100 Days of Healing – Day 57

I lost 5.4 lbs on my juice cleanse last week. No surprise there. I gained a little more than half of it back the next day after a bean and cheese burrito, a handful of chips with salsa and a small piece of cake. Figures.

I immediately started thinking up my next crash diet. Keto! I’ll do keto for a month and get my weight down. And not because I really believe in fad diets or think this is a sustainable lifestyle, but because it’s important for me to see right now that I can. Did the weight come back immediately? Yes. But more to the point, I did it. And I can keep doing it. I am starting to believe I can make the changes I need to long term for a healthier lifestyle.

I’ve been walking this week and tracking my calories, or at least close enough to it. And I’ve lost nearly 2 lbs since the post-juice weight jump. I’m 3 lbs down total, and I’m pretty pleased with that, because that wasn’t crash diet, that’s real, and the juice was the kickstart I was hoping it would be. I needed to see that I could do it so that I could have the confidence to continue through what will be a longer and greater challenge.

100 Days of Healing – Day 47

I’m on a juice, green tea and cashew milk diet this week. I’m not big into cleanses and crash diets, but I have it in my head that this will be good for a reset. And after last week…raw vegan juicing sounds awesome.

I really don’t expect this to be pleasant or enjoyable. I actually expect it to suck. I’m supposed to meet a friend for dinner and drinks this week, and my first thought was that I’ll just veer off the plan for the one meal and it won’t matter.

But that’s how I got here.
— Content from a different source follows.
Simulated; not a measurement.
{"formula": "OsOF5", "space_group": "Pna2_1", "property": "magnetic ordering temperature, exchange couplings and magnons", "method": {"name": "r²SCAN+rVV10 fit to collinear orders' energies, with a classical Monte Carlo", "program": "The DFT code and UppASD 6.0.2", "known_error": "On insulators in our tests, it came within a quarter of the measured ordering temperature for 8 of 17, and was mostly too high."}, "notes": ["These values belong to the calculated collinear order, which may well not be the real one, and another order would have others.", "The couplings are from the energies of collinear orders, with the relaxed crystal held. 15 runs were made, in cells of up to 56 atoms. The k-meshes have 12 to 27 points.", "The Curie–Weiss temperature is much rougher than an ordering temperature, and can have the wrong sign where couplings compete.", "A coupling's neighbours are the number of such pairs that an atom of its first site has, on average.", "With the same couplings, quantum spins S would have mean-field and Curie–Weiss temperatures (S + 1)/S times as large as these classical ones.", "The values leave out spin–orbit coupling.", "The remaining notes are on the crystal's structure and ground state.", "Without a U, the gap in r²SCAN+rVV10 of a compound with moments on an open d shell can be several times too narrow.", "With spin–orbit coupling a gap in r²SCAN+rVV10 is usually too narrow, so it needn't be nearer the real one than the gap without.", "The magnetic orders were compared without spin–orbit coupling, which is strong on Os, and can change which is lowest.", "r²SCAN+rVV10 can choose the wrong magnetic order, or give one to a crystal that really has none."], "caution": "The crystal's structure or ground state is in some doubt; see the notes after the results.", "values": {"curie_temperature_K": 3.7, "mean_field_temperature_K": 5.2, "curie_weiss_temperature_K": 5.2, "model_keeps_the_order": true, "magnon_bandwidth_meV": 4.5, "spin_wave_stiffness_meV_Å2": 9.1, "exchange_stiffness_pJ_per_m": 0.04, "mean_spins_with_what_they_induce_μB": {"Os": 1.0}, "chief_couplings": [{"pair": "Os–Os", "distance_Å": 4.83, "neighbours": 2, "J_meV": 0.31}, {"pair": "Os–Os", "distance_Å": 4.83, "neighbours": 2, "J_meV": 0.11}, {"pair": "Os–Os", "distance_Å": 4.83, "neighbours": 2, "J_meV": -0.02}, {"pair": "Os–Os", "distance_Å": 5.28, "neighbours": 2, "J_meV": 0.16}, {"pair": "Os–Os", "distance_Å": 5.28, "neighbours": 2, "J_meV": 0.01}, {"pair": "Os–Os", "distance_Å": 5.51, "neighbours": 2, "J_meV": 0.1}, {"pair": "Os–Os", "distance_Å": 6.31, "neighbours": 2, "J_meV": 0.0}]}, "structure": {"cell": {"a": 9.044, "b": 4.834, "c": 8.332}, "sites": [["Os", "4a", 0.1305, 0.0751, 0], ["O", "4a", 0.2357, 0.9343, 0.1418], ["F", "4a", -0.0001, 0.7818, 0.9858], ["F", "4a", 0.0022, 0.2524, 0.139], ["F", "4a", 0.013, 0.2317, 0.838], ["F", "4a", 0.2377, 0.4009, 0.9847], ["F", "4a", 0.2385, 0.9317, 0.8303]], "relaxed_in": "r²SCAN+rVV10", "starting_structure": "a measured one from the Crystallography Open Database"}, "ground_state": {"method": "r²SCAN+rVV10", "program": "dft", "energy_above_hull_meV_per_atom": 0, "magnetic_order": "ferromagnetic", "kind_of_order_is_decided_in_this_method": false}, "notes_on_the_results": {"notes": ["They are fitted to E = −Σ J e·e over pairs of unit vectors, so a positive J favours parallel spins. There are 7 couplings, out to 6.3 Å, which take in those of longer bonds. The fit misses the energies by 0.00 meV per spin, where those energies span 1.1 meV per spin.", "All of one atom's couplings add up to: Os +1.33 meV.", "In the model this order is stable against every small turn, so no spiral, canting or other order lies lower.", "The magnons are from linear spin-wave theory without anisotropy. Their stiffness is the geometric mean of three principal values that run from 5.1 to 19 meV Å².", "The remaining notes are on the crystal's structure and ground state.", "Its volume ends 6% smaller than in the measured structure from which it began. The calculation leaves out thermal and zero-point expansion.", "The magnetic order is undecided, since the lowest states are too close to rank with confidence.", "The gap depends on the order: in r²SCAN+rVV10 and on the same k-points, another state, with opposed spins and no net moment, has a gap that is 0.06 eV wider."]}, "run_times": {"this_property": ["r²SCAN+rVV10 single point, 14 runs (spin-polarised): from 10 s (28 atoms, 24 k-points) to 33 s (56 atoms, 3×3×3 k-mesh) on 16 vCPUs, summing to 4.5 min.", "r²SCAN+rVV10 single point (28 atoms, 24 k-points, spin-polarised): 42 s on 4 vCPUs (Intel Xeon).", "UppASD, classical Heisenberg Monte Carlo temperature scan with the model's ground state and spin waves (4 spins and 28 couplings per cell, supercells of some thousands of spins): 22 s on 16 vCPUs (AMD EPYC).", "Together these used 81 vCPU-minutes."]}}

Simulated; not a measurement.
{"formula": "C11H13CrNO5S", "space_group": "P-1", "property": "effective masses", "method": {"name": "r²SCAN+rVV10 without spin–orbit coupling or phonons, as the bare bands' conductivity masses, averaged over each edge's carriers at 300 K", "program": "The DFT code and BoltzTraP2 26.3.1"}, "notes": ["A carrier's mass is the harmonic mean over directions.", "The distance to the next band is the least at one k-point, among the states within 0.1 eV of the edge.", "A density-of-states mass gives the effective density of states at 300 K, and can lie under the conductivity mass where a band isn't parabolic.", "Values are capped at 50 mₑ. A heavier mass is only rough, and the interpolation's noise can make it far too light.", "Coordinates of k are in the reciprocal axes of the conventional cell.", "The remaining notes are on the crystal's structure and ground state.", "In a crystal of molecules, the gap in r²SCAN+rVV10 was typically 35 to 45% narrower than by G₀W₀ in our tests."], "structure": {"cell": {"a": 6.687, "b": 8.577, "c": 11.922, "alpha": 71.79, "beta": 86.13, "gamma": 82.76}, "sites": [["N", "2i", 0.1728, 0.3311, 0.3301], ["H", "2i", 0.0321, 0.5552, 0.5749], ["H", "2i", 0.0643, 0.4787, 0.7289], ["H", "2i", 0.073, 0.8012, 0.9074], ["H", "2i", 0.1382, 0.5769, 0.3338], ["H", "2i", 0.1514, 0.8335, 0.7568], ["H", "2i", 0.1522, 0.5477, 0.1181], ["H", "2i", 0.1741, 0.2274, 0.4002], ["H", "2i", 0.2129, 0.6364, 0.8649], ["H", "2i", 0.2041, 0.8451, 0.5676], ["H", "2i", 0.2717, 0.7499, 0.4545], ["H", "2i", 0.3615, 0.4479, 0.0579], ["H", "2i", 0.3984, 0.5611, 0.1548], ["H", "2i", 0.4636, 0.7983, 0.5306], ["Cr", "2i", 0.4282, 0.1342, 0.7704], ["C", "2i", 0.0473, 0.4773, 0.3398], ["C", "2i", 0.1912, 0.77, 0.8481], ["C", "2i", 0.2159, 0.1506, 0.6731], ["C", "2i", 0.2764, 0.2165, 0.8795], ["C", "2i", 0.2951, 0.3261, 0.2382], ["C", "2i", 0.3013, 0.479, 0.1362], ["C", "2i", 0.3122, 0.8362, 0.4969], ["C", "2i", 0.3236, 0.876, 0.1603], ["C", "2i", 0.4114, 0.0173, 0.3134], ["C", "2i", 0.4126, 0.1792, 0.2369], ["C", "2i", 0.4585, 0.3439, 0.6814], ["O", "2i", 0.0948, 0.1695, 0.6032], ["O", "2i", 0.1659, 0.8796, 0.1254], ["O", "2i", 0.1836, 0.2779, 0.9435], ["O", "2i", 0.3036, -0.0004, 0.4137], ["O", "2i", 0.4685, 0.483, 0.6293], ["S", "2i", 0.4196, 0.8384, 0.8813]], "relaxed_in": "r²SCAN+rVV10", "starting_structure": "a measured one from the Crystallography Open Database"}, "values": {"electron_mass_mₑ": 8.3, "electron_masses_by_direction_mₑ": {"at 8° from [1−10]": 3.3, "at 8° from [101]": 29, "at 26° from [11−1]": 41}, "electron_density_of_states_mass_mₑ": 8.5, "effective_density_of_conduction_states_at_300_K_per_cm3": 6.3e+20, "conduction_bottom_at": "zone-boundary point k = (0.5, 0.5, 0.5)", "distance_to_the_next_conduction_band_eV": 0.0, "hole_mass_mₑ": "over 50", "hole_masses_by_direction_mₑ": {"at 9° from the normal to the ab plane": "over 50", "at 17° from b": "over 50", "at 7° from a": "over 50"}, "hole_density_of_states_mass_mₑ": 24, "effective_density_of_valence_states_at_300_K_per_cm3": 3e+21, "valence_top_at": "zone-boundary point k = (0.5, 0.5, 0.5)", "distance_to_the_next_valence_band_eV": 0.01}, "ground_state": {"method": "r²SCAN+rVV10", "program": "dft", "energy_above_hull_meV_per_atom": 327, "magnetic_order": "none"}, "notes_on_the_results": {"notes": ["Holes, whose edge lies at the zone-boundary point k = (0.5, 0.5, 0.5): 90 mₑ at 9° from the normal to the ab plane, 150 at 17° from b and 590 at 7° from a, with a harmonic mean of 150. Their density-of-states mass, with all bands and valleys, is 24.0 mₑ. At the edge's own wavevector, the next band lies 0.05 eV lower. Among the states within 0.1 eV of the edge, that vertical distance falls to about 0.01 eV."], "on_the_method": {"known_error": "We have no test on crystals of molecules or on bands as narrow as its electrons' and holes', whose masses depend strongly on the functional, and whose real carriers often hop as small polarons."}}, "run_times": {"this_property": ["r²SCAN+rVV10 single point with band energies, 4 runs (64 atoms, 18 k-points): from 32 s (bands at 46 k-points) to 97 s (bands at 320 k-points) on 16 vCPUs (Intel Xeon), summing to 4.0 min.", "BoltzTraP2, band interpolation and Boltzmann transport (64 atoms, 8 bands, 253 irreducible k-points): 3 s on 4 vCPUs (AMD EPYC).", "Together these used 65 vCPU-minutes."]}}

Veering off when discipline, self-care and boundaries around what I need were tossed aside when it wasn’t “convenient”. I’m not doing this to punish myself, I’m doing it because I’m finally starting to love myself! So I’ll drink juice for dinner there and we’ll have a lovely time and I will stick to what I know is beneficial for me, regardless of what anyone else thinks about it.